Mutual fund managers struggle to stay ahead of their benchmark for very long, according to research from an S&P Global unit.
A small portion of U.S. stock funds that beat the S&P Composite 1500 in the three-year trailing period ending in 2016 continued to outperform through the end of last year, S&P Dow Jones Indices said in its most recent semiannual report on “fleeting alpha,” analyzing whether mutual funds from one three-year period continued to outperform thereafter. Just 12.9 percent of the 155 domestic equity funds that exceeded their benchmark in 2016 maintained their winning streak in each of the following three years.
“If I were a betting man, I would have higher chances of getting three consecutive heads on a flip of a coin,” Gaurav Sinha, the Americas head of research and design at S&P Dow Jones Indices, said Thursday in a phone interview. “My chances of success would be higher compared to the chances of me picking a fund that persists its performance for three consecutive years over its benchmark.”

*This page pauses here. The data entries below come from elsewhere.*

When the 14 non-hydroxyl O atoms (those within 4 Å of the defect) at interstitial H (charge +1; as a hydroxyl; nearest metals Zn at 2.4 Å, Ga at 2.6 Å, Ga at 2.6 Å, Zn at 2.8 Å and Zn at 2.8 Å) in a-GaZnO (Ga:Zn = 5:1) is calculated with DFT-r2SCAN (remark: not checked against measurements; a learned potential made the glass; without the cell's charged background, about 0.2 eV higher per unit of positive charge), the initial-state ⟨E_B(defect) − E_B(no defect)⟩ for the O 1s level of the same atoms is 0.16 eV.
We ran DFT-r2SCAN on the 12 O atoms (those within 4 Å of the defect) at an O vacancy (charge +2; the missing O was bonded to 4 Zn; nearest metals Zn at 2.0 Å, Zn at 2.1 Å, Zn at 2.2 Å, Zn at 2.8 Å and Zn at 3.3 Å) in a-In–Ga–Zn–O with cation ratio In:Ga:Zn = 1:1:4 (remark: not checked against measurements; a learned potential made the glass; without the cell's charged background, about 0.2 eV higher per unit of positive charge) and found that its initial-state ⟨E_B(defect) − E_B(no defect)⟩ for the O 1s level of the same atoms is 0.10 eV.
When the 90 O atoms in a-In–Ga–Zn–O with cation ratio In:Ga:Zn = 1:1:2 (pristine, quenched model 6) is calculated with DFT-r2SCAN (remark: not checked against measurements; a learned potential made the glass), the average initial-state O 1s binding energy shift of the 3 atoms bonded to 1 In and 2 Ga, relative to the average over all O atoms is 0.00 eV, the average initial-state O 1s binding energy shift of the 8 atoms coordinated by 1 In, 1 Ga and 1 Zn relative to the overall O average is -0.18 eV, the average initial-state O 1s binding energy shift of the 13 atoms coordinated by 1 In, 1 Ga and 2 Zn relative to the overall O average is 0.14 eV, the average initial-state O 1s binding energy shift of the 9 atoms bonded to 1 In and 3 Zn, relative to the average over all O atoms is -0.04 eV and the mean initial-state 1s binding energy of the 3 O atoms bound to 4 Zn minus that of all O atoms is 0.08 eV.
When the 11 O atoms (those within 4 Å of the defect) at interstitial H (charge -1; as H on metal; nearest metals Zn at 1.7 Å, In at 2.0 Å, In at 2.6 Å, Zn at 3.0 Å and Ga at 3.1 Å) in a-In–Ga–Zn–O with cation ratio In:Ga:Zn = 1:2:1 is calculated with DFT-r2SCAN (remark: not checked against measurements; a learned potential made the glass; usually not the lowest form at this charge; without the cell's charged background, about 0.2 eV higher per unit of positive charge), the initial-state ⟨E_B(defect) − E_B(no defect)⟩ for the O 1s level of the same atoms is -0.14 eV.
When the 12 O atoms (those within 4 Å of the defect) at an O vacancy (charge +2; the missing O was bonded to 2 In, 1 Ga and 1 Zn; nearest metals Ga at 2.1 Å, In at 2.3 Å, Zn at 2.5 Å, In at 2.7 Å and Ga at 3.6 Å) in a-In–Ga–Zn–O with cation ratio In:Ga:Zn = 1:3:2 is calculated with DFT-r2SCAN (remark: not checked against measurements; a learned potential made the glass; includes a lasting rearrangement of the glass; without the cell's charged background, about 0.2 eV higher per unit of positive charge), the initial-state ⟨E_B(defect) − E_B(no defect)⟩ for the O 1s level of the same atoms is 0.18 eV.
When the model's 3 O atoms bonded to two Al in the amorphous Al2O3 in a stack of TaN(001)/a-Al₂O₃/TaN(001) stack with 4.8 extra O atoms per nm² is calculated with PBEsol on r²SCAN geometries (remark: atoms' shifts narrowly missed their lab check; one small model of the interface; the stack has a lower, rebuilt form; the shift's zero is unsure by a few tenths of an eV), the average initial-state O 1s core-level shift relative to the mean line in amorphous Al₂O₃ 3 to 5.5 Å from the metal is -1.22 eV, the lowest oxygen 1s core-level binding-energy shift (initial state) from the average over the amorphous Al₂O₃ region 3 to 5.5 Å from the metal is -1.36 eV and the highest O 1s binding energy shift in the initial-state approximation, relative to the average binding energy in amorphous Al₂O₃ at 3–5.5 Å from the metal is -1.04 eV.
When the 13 non-hydroxyl O atoms (those within 4 Å of the defect) at interstitial H (charge +1; as a hydroxyl; nearest metals Ga at 2.4 Å, Zn at 2.4 Å, Zn at 2.6 Å, Ga at 3.2 Å and Zn at 3.4 Å) in a-In–Ga–Zn–O with cation ratio In:Ga:Zn = 1:3:6 is calculated with DFT-r2SCAN (remark: not checked against measurements; a learned potential made the glass; without the cell's charged background, about 0.2 eV higher per unit of positive charge), the initial-state ⟨E_B(defect) − E_B(no defect)⟩ for the O 1s level of the same atoms is 0.13 eV.
We ran DFT-r2SCAN on the 14 O atoms (those within 4 Å of the defect) at interstitial H (charge -1; as H on metal; nearest metals Zn at 1.6 Å, In at 2.0 Å, In at 3.3 Å, Ga at 3.4 Å and In at 3.6 Å) in a-In–Ga–Zn–O with cation ratio In:Ga:Zn = 2:2:1 (remark: not checked against measurements; a learned potential made the glass; usually not the lowest form at this charge; includes a lasting rearrangement of the glass; without the cell's charged background, about 0.2 eV higher per unit of positive charge) and found that its initial-state ⟨E_B(defect) − E_B(no defect)⟩ for the O 1s level of the same atoms is -0.10 eV.
When the model's 8 O atoms bonded to two Hf and one Si in the amorphous HfO2 in a stack of HfO2/SiO2 on Si(110) is calculated with PBEsol on HSE06 geometries (remark: atoms' shifts narrowly missed their lab check; one small model of the interface; includes this model's interface dipole), the average initial-state O 1s XPS shift from the mean binding energy inside the amorphous SiO₂ on the top side of the channel is 0.18 eV, the minimum initial-state ΔBE(O 1s) vs. the interior average of the amorphous SiO₂ on top of the channel is -0.27 eV and the O 1s initial-state CLS, maximum (ref. mean line inside a-SiO₂ on top channel face) is 0.66 eV.
When the model's 55 O atoms bonded to two Si in the amorphous SiO2 in a stack of amorphous Al2O3 on amorphous SiO2 is calculated with PBEsol on HSE06 geometries (remark: atoms' shifts narrowly missed their lab check; one small model of the interface; includes this model's interface dipole), the mean initial-state ΔBE(O 1s) relative to the a-Al₂O₃ interior average is 0.06 eV, the lowest initial-state O 1s BE shift with respect to the average line position inside the a-Al₂O₃ is -0.55 eV and the maximum initial-state O 1s XPS chemical shift, measured from the mean peak position inside the amorphous Al₂O₃ is 1.32 eV.
When the model's 11 O atoms bonded to four Hf in the amorphous HfO2 in a stack of a-HfO₂ on a-InGa₃Zn₂O₈ is calculated with PBEsol on HSE06 geometries (remark: atoms' shifts narrowly missed their lab check; one small model of the interface; includes this model's interface dipole), the mean initial-state ΔBE(O 1s) relative to the a-InGa₃Zn₂O₈ interior average is -0.57 eV, the lowest initial-state O 1s BE shift with respect to the average line position inside the a-InGa₃Zn₂O₈ is -0.97 eV and the maximum initial-state O 1s XPS chemical shift, measured from the mean peak position inside the amorphous InGa₃Zn₂O₈ is -0.10 eV.
We ran DFT-r2SCAN on the 11 O atoms (those within 4 Å of the defect) at interstitial H (charge -1; as H on metal; nearest metals In at 1.9 Å, In at 2.0 Å, Ga at 3.2 Å, Ga at 3.3 Å and In at 3.3 Å) in a-In–Ga–Zn–O with cation ratio In:Ga:Zn = 2:1:1 (remark: not checked against measurements; a learned potential made the glass; usually not the lowest form at this charge; without the cell's charged background, about 0.2 eV higher per unit of positive charge) and found that its initial-state ⟨E_B(defect) − E_B(no defect)⟩ for the O 1s level of the same atoms is -0.10 eV.
We ran PBEsol on HSE06 geometries on the model's 20 O atoms bonded to two Zr and one Hf in the orthorhombic Hf0.5Zr0.5O2 in a stack of orthorhombic-phase (100) Hf₀.₅Zr₀.₅O₂ on top of a-Al₂O₃ (remark: atoms' shifts narrowly missed their lab check; one small model of the interface; the alloy is an ordered stand-in) and found that its mean initial-state O 1s binding-energy shift (relative to the mean line inside the orthorhombic Hf0.5Zr0.5O2) is -0.17 eV, its lowest initial-state O 1s binding-energy shift (relative to the mean line inside the orthorhombic Hf0.5Zr0.5O2) is -0.45 eV and its highest initial-state O 1s binding-energy shift (relative to the mean line inside the orthorhombic Hf0.5Zr0.5O2) is 0.03 eV.
When the 13 non-hydroxyl O atoms (those within 4 Å of the defect) at interstitial H (charge +1; as a hydroxyl; nearest metals In at 2.5 Å, In at 2.7 Å, In at 2.7 Å, In at 2.9 Å and In at 3.0 Å) in a-InGaO (In:Ga = 3:1) is calculated with DFT-r2SCAN (remark: not checked against measurements; a learned potential made the glass; includes a lasting rearrangement of the glass; without the cell's charged background, about 0.2 eV higher per unit of positive charge), the initial-state ⟨E_B(defect) − E_B(no defect)⟩ for the O 1s level of the same atoms is 0.04 eV.
When the model's 34 O atoms bonded to four Hf in the amorphous HfO2 in a stack of W(110)/amorphous HfO₂/W(110) stack is calculated with PBEsol on r²SCAN geometries (remark: atoms' shifts narrowly missed their lab check; one small model of the interface; the stack has a lower, rebuilt form; the shift's zero is unsure by a few tenths of an eV), the average initial-state O 1s core-level shift relative to the mean line in amorphous HfO₂ 3 to 5.5 Å from the metal is 0.22 eV, the lowest oxygen 1s core-level binding-energy shift (initial state) from the average over the amorphous HfO₂ region 3 to 5.5 Å from the metal is -0.38 eV and the highest O 1s binding energy shift in the initial-state approximation, relative to the average binding energy in amorphous HfO₂ at 3–5.5 Å from the metal is 0.65 eV.
When the 11 O atoms (those within 4 Å of the defect) at an O vacancy holding one H (charge -1; as H on metal; the missing O was bonded to 2 In, 1 Ga and 1 Zn; nearest metals Zn at 1.9 Å, In at 2.0 Å, In at 2.5 Å, Ga at 2.6 Å and Zn at 3.2 Å) in a-In–Ga–Zn–O with cation ratio In:Ga:Zn = 2:1:2 is calculated with DFT-r2SCAN (remark: not checked against measurements; a learned potential made the glass; metals trap two of the electrons, and in HSE06 such forms are almost never as stable as charge +1; without the cell's charged background, about 0.2 eV higher per unit of positive charge), the initial-state ⟨E_B(defect) − E_B(no defect)⟩ for the O 1s level of the same atoms is 0.08 eV.
When the 12 O atoms (those within 4 Å of the defect) at interstitial H (charge -1; as H on metal; nearest metals In at 2.0 Å, In at 2.0 Å, In at 2.8 Å, In at 2.9 Å and In at 3.0 Å) in a-In–Ga–Zn–O with cation ratio In:Ga:Zn = 3:1:1 is calculated with DFT-r2SCAN (remark: not checked against measurements; a learned potential made the glass; usually not the lowest form at this charge; includes a lasting rearrangement of the glass; without the cell's charged background, about 0.2 eV higher per unit of positive charge), the initial-state ⟨E_B(defect) − E_B(no defect)⟩ for the O 1s level of the same atoms is -0.10 eV.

Within r2SCAN+rVV10, under hydrostatic pressure, Ba₂AsBr [R-3m, No. 166] is found to have a hydrostatic bulk modulus of 29 GPa.
Within r2SCAN, under hydrostatic pressure, PbF2 [Fm-3m] is found to have a hydrostatic bulk modulus of 77 GPa.
Within r2SCAN, under hydrostatic pressure, Li₃BiBrCl₅ [P1, No. 1] is found to have a hydrostatic bulk modulus of 24 GPa.
CsCl-type TlI [Pm-3m, No. 221] was studied in r2SCAN+rVV10, under hydrostatic pressure, where its hydrostatic bulk modulus equals 23 GPa.
Within r2SCAN, under hydrostatic pressure, Li5OBr3 [Immm] is found to have a hydrostatic bulk modulus of 33 GPa.
Within r2SCAN meta-GGA, CaTiO₃ [P4/mbm, No. 127] is found to have a hydrostatic bulk modulus of 188 GPa and a maximum zone-center phonon frequency without the nonanalytic correction of 801 cm^-1.
tetragonal scheelite BiVO₄ was studied in r2SCAN+rVV10, under hydrostatic pressure, where its hydrostatic bulk modulus equals 144 GPa.
NaBi₂InO₆ [P3, No. 143] was studied in r2SCAN, under hydrostatic pressure, where its hydrostatic bulk modulus equals 102 GPa.
CsBaBi [Pnma, No. 62] was studied in r2SCAN+rVV10, under hydrostatic pressure, where its hydrostatic bulk modulus equals 17 GPa.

MnNi2Zn (I4/mmm), (100) surface, 3.7 Å film; HSE12s; largest atomic spin magnetic moment: 4.339 μ_B
ScRhCoIn (F-43m), (110) surface, 4.4 Å film; DFT-PBEsol; work function: 3.95 eV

Simulation summary

Compound  Symmetry  Method  Sizes of spin moments (with spin-orbit coupling, Pu) [μB]
Cs3NaPu2Cl9  P-3m1  r2SCAN+U  4.91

Actively managed funds are more expensive than passive investment funds that merely track indexes — despite being unlikely to outperform over time. For its scorecard, S&P said it measured three-year annualized returns produced by funds on a net-of-fees basis.
The vast majority of domestic equity funds showed little persistence in outperformance — except for some small- and mid-cap managers, S&P said in the research report. “International equity funds, in general, did slightly better.”
Eight of the 18 domestic equity categories tracked by S&P had no funds that continued to outperform in each of three years following 2016. Funds that buy large-cap value stocks were among those particularly bad at persistently producing alpha, with none still beating their benchmark at the end of last year.
U.S. growth funds focused on mid-cap and small-cap stocks were bright spots in the scorecard, standing out for their alpha persistence.
Sixty-seven percent of mid-cap growth funds that had beaten their benchmarks in 2016 continued to outperform in 2019, the report shows, while half of the small-cap growth funds remained winners. Sinha cautioned, though, that a such small number of managers in each of those categories initially outperformed that it took relatively few examples of persistence to get to a high percentage of their success in 2019.
[II Deep Dive: Funds Saw Largest Ever Exodus in March, Morningstar Says]
As for international equity funds, thirty-one percent of small-cap managers kept their winning status for three years. That was the best-performing category among global funds, according to the report, which also revealed where managers struggled most.
“Emerging market funds did notably poorly, with no funds managing to repeat positive alpha after only the first two years,” S&P said.